What defines a mixed-use space?
How do we visually recognise the coexistence of residential, commercial, and public spaces in a city?
Can AI perceive these complex urban conditions as we do?
This workshop explores how Visual Language Models (VLMs) interact with urban imagery, using street view images to assess land-use patterns. By comparing Barcelona and Montreal, we examine how mixed-use elements appear, overlap, and influence urban classification.

Identifying Mixed Use Space

What are the key indicators of mixed-use environments?
- Storefronts & signage → Commercial activity
- Apartment balconies → Residential presence
- Public plazas & open spaces → Accessibility
- Streetlights, seating & pedestrian areas → Infrastructure for social interaction
Ranking mixed-use potential perceived from images
Different groups assigned varying scores based on perceived mixed-use density, and a set of instructions to rank the images. But, what made an image rank higher or lower?

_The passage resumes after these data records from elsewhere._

Machine-learning estimates, not calculations

Crystal & Symmetry & Case & Method & Result \\
\hline
monoclinic HfO2 & P21/c & Mg_Hf-Si_O pair & ML-predicted HSE06 & binding energy for Mg_Hf(-2) + Si_O(+4) → Mg_Hf–Si_O(+2) 3.81 eV \\
crystalline InGaZnO4, with Ga and Zn ordered in rows & - & Lu_In-Y_In complex & ML-HSE06 & binding energy for E_F pinned at mid-gap 0.08 eV \\
beta-Ga2O3 & C2/m & complex of a Cd atom occupying a Ga site and Ge on the Ga site & ML-HSE06 & binding energy associated with Cd_Ga(0) + Ge_Ga(+1) → Cd_Ga–Ge_Ga(+1) 0.19 eV \\
wurtzite AlN & - & Zn_Al-Mn_i complex & ML-estimated HSE06 & neutral-state association energy 3.43 eV \\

Machine-learning estimates, not calculations

| compound | theory | remark | result |
|---|---|---|---|
| Pm-3m VRh3(100) on Pmmn RuB2(001) | surrogate r2SCAN+rVV10 | - | ideal work of separation (W_sep) 4.8 J/m2 |
| Pnma PdGe(011)/Fm3̄m PaN(111) junction | surrogate r2SCAN+rVV10 | - | ideal work of separation (W_sep) 3.48 J/m2 |
| Im3̄m V(110)/P4/mbm Mo₃B₂(201) junction | surrogate r2SCAN+rVV10 | - | ideal work of separation (W_sep) 5.89 J/m2 |
| Fm3̄m Rh(100)/Fm3̄m DyH₂(111) junction | surrogate r2SCAN+rVV10 | - | ideal work of separation (W_sep) 3.43 J/m2 |
| P6/mmm ThNi₂(0001)/P6̄m2 WN(101̄2) junction | surrogate r2SCAN+rVV10 | - | ideal work of separation (W_sep) 4.78 J/m2 |
| P6₃/mmc MoSe₂(0001)/Fm3̄m NaCl(100) junction | surrogate r2SCAN+rVV10 | - | ideal work of separation (W_sep) 0.26 J/m2 |
| Sn(100) on top of Y₂Si₂O₇(111) | surrogate r2SCAN+rVV10 | this method failed a lab check: a work of adhesion's change between two substrates | separation work 0.54 J/m2 |
| Pm3̄m ScPt(110)/P6₃/mmc TaS₂(0001) junction | surrogate r2SCAN+rVV10 | - | ideal work of separation (W_sep) 1.97 J/m2 |
| Pna21 LiB3O5(100) on F-43m GaSb(110) | surrogate r2SCAN+rVV10 | - | ideal work of separation (W_sep) 0.48 J/m2 |
| Na(110) on top of ZrC(110) | surrogate r2SCAN+rVV10 | this method has passed no lab check, and failed one on pairs that react | separation work 1.42 J/m2 |
| Pm3̄m ScAl₃(100)/P6₃/mmc K₃As(0001) junction | surrogate r2SCAN+rVV10 | this method failed a lab check: work of separation | ideal work of separation (W_sep) 0.58 J/m2 |
| Fm3̄m Co₂FeAl(100)/P4̄m2 Si₃Ge(110) [diamond structure (100)] junction | surrogate r2SCAN+rVV10 | this method failed a lab check: work of separation | ideal work of separation (W_sep) 4.11 J/m2 |
| Pm3̄m MgAu(110)/Cmcm Zr₃AlN(010) junction | surrogate r2SCAN+rVV10 | - | ideal work of separation (W_sep) 3 J/m2 |
| P6/mmm ScB₂(101̄1)/I4/mmm TaNi₂(112) junction | surrogate r2SCAN+rVV10 | - | ideal work of separation (W_sep) 4.26 J/m2 |
| Sc(0001) on top of polar orthorhombic hafnia-structured ZrO₂(110) | surrogate r2SCAN+rVV10 | this method failed a lab check: a work of adhesion's change between two substrates | separation work 2.38 J/m2 |
| P6₃/mmc Ru(0001)/Pnma LaYO₃(110) junction | surrogate r2SCAN+rVV10 | this method failed a lab check: work of separation | ideal work of separation (W_sep) 1.35 J/m2 |
| Cmcm NiB(010)/P2₁/c XeF₃(111̄) junction | surrogate r2SCAN+rVV10 | this method failed a lab check: work of separation | ideal work of separation (W_sep) 2.8 J/m2 |
| Pm3̄m YAg(111)/P6₃/mmc Ti₃AlC₂(0001) junction | surrogate r2SCAN+rVV10 | - | ideal work of separation (W_sep) 2.96 J/m2 |
| Fe(110) on ReB2(11−20) (rhenium diboride structure) | surrogate r2SCAN+rVV10 | this method has passed no lab check, and failed one on pairs that react | separation work 4.84 J/m2 |
| Im-3m Ta(110) on Pnma La2TiO5(001) | surrogate r2SCAN+rVV10 | this method failed a lab check: work of separation | ideal work of separation (W_sep) 2 J/m2 |
| Pm3̄m LaSn₃(110)/Fm3̄m Ir₂P(110) junction | surrogate r2SCAN+rVV10 | - | ideal work of separation (W_sep) 2.78 J/m2 |
| I4̄2d MgGeP₂(100)/Fdd2 TiP₂S₆(100) junction | surrogate r2SCAN+rVV10 | - | ideal work of separation (W_sep) 0.58 J/m2 |
| P6/mmm LaZn5(0001) on I4/mmm In(001) | surrogate r2SCAN+rVV10 | - | ideal work of separation (W_sep) 1.83 J/m2 |
| P3̄1c Ti₆O(0001)/C2/c Ta₆S(001) junction | surrogate r2SCAN+rVV10 | - | ideal work of separation (W_sep) 4.4 J/m2 |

These calculated values have been blurred a little, so none is exact

3C-SiC (F-43m), $\mathrm{Sn_{i}}$ migration, q=+4 by approximate HSE06 => energy barrier for three-dimensional migration 5.01 eV
monoclinic HfO$_2$, $\mathrm{S_{O}}$-$\mathrm{La_{Hf}}$ pair by approximate HSE06 (remark: La_Hf–S_O(+5) may not be converged; the host may rearrange around La_Hf–S_O(+3); the host may rearrange around La_Hf–S_O(+5); a level of La_Hf–S_O may be missing) => (5+/3+) thermodynamic transition level above the valence band edge 1.52 eV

Machine-learning estimates, not calculations

Calculations on P-6m2 NbN(10-10) on Pm-3m LaMg(111) with estimated r2SCAN+rVV10 yield a work of separation of 2.36 J/m².
Calculations on Pb(111) on KMgF3(110) (cubic perovskite structure) with estimated r2SCAN+rVV10 (remark: this method failed a lab check: a work of adhesion's change between two substrates) yield a work of separation of 0.32 J/m².
Calculations on P-3m1 Mg3Sb2(0001) on F-43m BN(111)A with estimated r2SCAN+rVV10 yield a work of separation of 1.72 J/m².
With estimated r2SCAN+rVV10, we obtain for a Sc₂Se₃(001)/GaSb(110) stack a work of separation of 0.35 J/m².
With estimated r2SCAN+rVV10, we obtain for P63/mmc Mg(10-10) on Fm-3m KCl(100) (remark: this method failed a lab check: work of separation) a work of separation of 0.21 J/m².
With estimated r2SCAN+rVV10, we obtain for I4/mcm Mo5Si3(100) on Pnma TcP3(100) (remark: this method failed a lab check: work of separation) a work of separation of 3.63 J/m².
Calculations on a TiO(201̄)/CaHI(001) stack with estimated r2SCAN+rVV10 (remark: this method failed a lab check: work of separation) yield a work of separation of 0.49 J/m².
Calculations on a Ti₅Se₄(110)/TaNi₃(100) stack with estimated r2SCAN+rVV10 yield a work of separation of 2.25 J/m².
With estimated r2SCAN+rVV10, we obtain for an AlN(101̄0)/RbBr(100) stack a work of separation of 0.75 J/m².
Calculations on a Nb₄AlC₃(0001)/TaSi₂(101̄0) stack with estimated r2SCAN+rVV10 yield a work of separation of 4.06 J/m².
With estimated r2SCAN+rVV10, we obtain for Pnma PrScO3(001) on P4/nmm LaCuOSe(102) a work of separation of 1.2 J/m².
With estimated r2SCAN+rVV10, we obtain for a TiN(100)/HoHg(100) stack a work of separation of 2.11 J/m².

Final Reflections: The Limits of Visual Perception
Through this exercise, we critically engaged with how AI might interpret mixed-use spaces by stepping into its role ourselves. The process revealed that ranking urban images requires more than just recognizing physical elements—it demands an understanding of social, spatial, and regulatory contexts.
While visual patterns provide cues, the true complexity of mixed-use spaces lies in their lived experience. AI can assist in identifying elements, but human expertise remains essential in defining what truly makes a space ‘mixed-use.’